01-01-2007 - Traces, n. 1
Brazil National Assembly of Responsibles

Living the Faith

Three hundred people from 27 Brazilian cities met in Rio de Janeiro, November 3-5, to respond to Carrón’s “provocation”

by Isabella S. Alberto and Liziane Rodrigues

A new beginning that enables us to rediscover the fascination of the beginning: this is the proposal of Julián Carrón. The country was the first to receive missionaries from the Movement, and now it is challenged to “take a step.”
At the opening of the National Assembly, everyone was amazed by and grateful for Carrón’s first words: “I’ve returned to Brazil because I have something urgent to tell you. I’m sure that the community of Brazil, each of you, is called to a new beginning in this historical moment. The encounter with Cleuza and Marcos Zerbini (see Traces Vol. 8, No. 7 [July/Aug] 2006), with Fr. Ticão, and the Pope’s visit at the great Assembly of Bishops next year, convince me that a new beginning is necessary here. We are called to make a leap ahead in the self-awareness of the faith, in the self-awareness of life, more than in other countries. And you are in the position of being able to live your faith and your love for Christ more passionately. It is out of love for your destiny that I have returned, even though I was here recently, and still have many other countries to visit”.

A proposal to be verified
Carrón proposed to the 300 assembly participants what he himself experienced when he met the Movement. He had been a priest for 20 years when he encountered Fr. Giussani. His “pastoral success” and his doctorate in theology did not correspond totally to what his heart desired. It was because of the gaze directed at his own heart–the exigencies for beauty, truth, justice, and happiness–that he accepted the challenge that had been made to him. We all have the instruments necessary to make this comparison, wherever we are, whatever our circumstances. In following this new walk of correspondence, he was able to accept Fr. Giussani’s invitation a few years later to move to Italy, leaving his work as a religion professor and his relatives in Madrid. “I told Fr. Giussani that what I had encountered made it possible for me to take on anything with joy.”
This certainty and this gaze full of attention for “the other” set the tone for the question and answer session on Saturday. Young people and adults presented themselves with sincerity, “without masks or discourses,” as Carrón had asked, and, little by little, the steps of the new journey were begun.

Something missing
The first to speak was a university student who recounted his disappointment after finishing a project. Carrón immediately went to the core of the question: comparing everything with the heart, deep down, you see that nothing is enough. We need a Savior; we need Christ. He insisted that “we can’t settle for ‘the small stuff.’ It’s necessary to realize what a great Grace has been given to us. Nothing is more beautiful than what we have received.”
In order for our consciousness of this to grow, experience is necessary. Grace grows only when it becomes experience, if every morning we are moved to say, “The Word became flesh and lives among us,” because we are poor souls, but we carry within us the Grace of this newness. “I have returned so we can help each other let the newness that is Christ sink in and penetrate. If we don’t need Him, well then, let’s just go to the beach! We don’t have any reason to stay here,” said Carrón.
Not even all the confusion in which we find ourselves, or see around us, can stop us from acknowledging the truth. All our humanity–with all that we are, with our joys, sadnesses and dissatisfactions–is the instrument for recognizing Christ. Our humanity is not something secondary. Carrón underlined this, like a father who desires the good for his children and tries to ease their way, with the clear consciousness that it is not possible to take the place of anyone, but only to accompany the step that depends on the freedom of each person.

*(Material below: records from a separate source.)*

indium monosulfide, freestanding sheet | DFT (r2SCAN) | ionisation energy: 6.0 eV
CSiO4 (F-43m) | PBE+rVV10L | formation energy: -1.7 eV/atom
Ba₂BiO₆Ta (I4/m, #87) | DFT-LDA | formation energy: -2.9 eV/atom
Ga₇InS₄Se₄ (Cm, #8), -1% uniaxial strain along [010] | PBE+D3(BJ) | lattice parameter b: 3.670 Å | length of lattice vector c: 6.444 Å | density: 4.628 g cm⁻³ | mean nearest-neighbour distance: 2.403 Å | distance from selenium to the closest atom in its first coordination shell: 2.441 Å | first-shell Se bond distance (max.): 2.605 Å
Pb₃Si₂Sn₃ (Pmm2, #25), at 1 GPa | DFT (PBEsol) | first-shell Pb bond distance (max.): 2.940 Å | volume change: -2.207 %
N₄Nb₃Ta (P6̄m2, #187), +0.75% uniaxial strain along [0001] | DFT (PBEsol) | N(E) within ~0.2 eV of EF: 0.086 states/eV per atom | strain energy per atom: 1.343 meV/atom | uniaxial stress (+ tensile, − compressive): 5.641 GPa
ScAl3B2N6 (Cm) | DFT-LDA (remark: doubtful) | reciprocal of the direction-averaged inverse hole effective mass: 1.058 m₀
scandium niobate (P4̄m2, #115) | SCAN (remark: doubtful: it includes the strain energy of another functional's geometry) | formation energy: -3.2 eV/atom
CoIr₃Si₄ (Pm, #6) | DFT (PBE) | Ir-site bond length averaged over the 10 nearest neighbours: 2.652 Å
MoSe₂Te₂W (P6̄m2, #187) | DFT-LDA | electron effective mass m*: 0.65 m₀
CGeSi₂ (Cm, #8), -1% biaxial strain in the (001) plane | GFN1-xTB (tight binding) | volume: 19 Å³ per atom
P₂S₃Y₄ (P6̄m2, #187) | DFT-LDA | theoretical bandgap: 0.0 eV
titanium dioxide (P3₁21, #152), +1% uniaxial strain along [11-20] | AM05 (remark: doubtful) | reciprocal of the direction-averaged inverse hole effective mass: 1.658 m₀; vs observed: unstrained TiO2 (anatase, I41/amd): hole mass 0.8 m_e (298 K)
RuCo2Ag (P3m1) | DFT-LDA | theoretical bandgap: 0.0 eV
AlAs₂In₂N (Imm2, #44) | DFT (r2SCAN) | volume: 21 Å³ per atom
As₂In₈P₃Sb₃ (Pm, #6), -3% biaxial strain in the (100) plane | DFT (PBEsol) | volume: 28 Å³ per atom
As₂MgTl₂ (R3̄m, #166), on the lattice of MgAl2As2 | DFT (PBE) (remark: without LO-TO splitting) | highest-frequency Γ mode without LO–TO splitting: 272 cm⁻¹
Al₂AsP (R3m, #160), -3.6% biaxial strain in the (11-20) plane | PBE+D4 | strain energy per atom: 29.38 meV/atom | average in-plane stress (σxx + σyy)/2 (tensile > 0): -6.150 GPa
BaGeK₂O₄ (C2, #5), on the lattice of K2PbGeO4 | DFT (PBEsol) (remark: without LO-TO splitting) | highest-frequency Γ mode without LO–TO splitting: 701 cm⁻¹
clinoenstatite (magnesium metasilicate) (P2₁/c, #14), +1.6% biaxial strain in the (010) plane, other dimensions held | DFT (PBEsol) | electron effective mass m*: 0.42 m₀
C₄NbTa₃ (Cmmm, #65), -1% uniaxial strain along [010] | MACE-MPA-0 (machine-learned potential) | volume: 11 Å³ per atom
AlInN₂ (P3m1, #156), +2% biaxial strain in the (0001) plane, other dimensions held | DFT (PBE) | strain energy per atom: 10.91 meV/atom | average in-plane stress (σxx + σyy)/2 (tensile > 0): 6.398 GPa
As₂Dy₃Ni₂P₂ (C2/c, #15) | DFT (PBE) | lattice constant a: 11.60 Å | lattice parameter b: 9.491 Å | length of lattice vector c: 6.494 Å | angle β between the conventional lattice vectors a and c: 101.9 degrees
aluminum niobate (P4̄m2, #115) | DFT (r2SCAN) | theoretical minimum direct energy gap: 2.518 eV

Attention to the road signs
Carrón reminded listeners of the fact that normally we have many images of what this correspondence may be: what I like, what I feel, what I want. Instead, it is another thing, and it reveals itself if we are attentive to reality and loyal to ourselves. This is not an ethical question, but rather the fundamental point of our own happiness. He cited Lewis: “What I like about experience is that it is something so honest that you can make a whole pile of mistakes, but you’ll remain with your eyes open and you won’t be able to go much further before the right road sign appears. You can fool yourselves, but experience doesn’t want to fool you. The universe responds with the truth when you interrogate it in an honest way.”
Carrón underlined that the road of our Movement is a challenge to reason and our sentiment, because it asks us to be loyal to what emerges from experience. We have the heart as the criterion of judgment and the challenge that Fr. Giussani held out to us, and that Carrón confirms with courage and determination: if we use this criterion, we will be mature in the faith, we will understand that Jesus corresponds to our desires, and we will have adequate reasons for following Him. If it isn’t so, sooner or later we’ll tire. This is why we have to decide.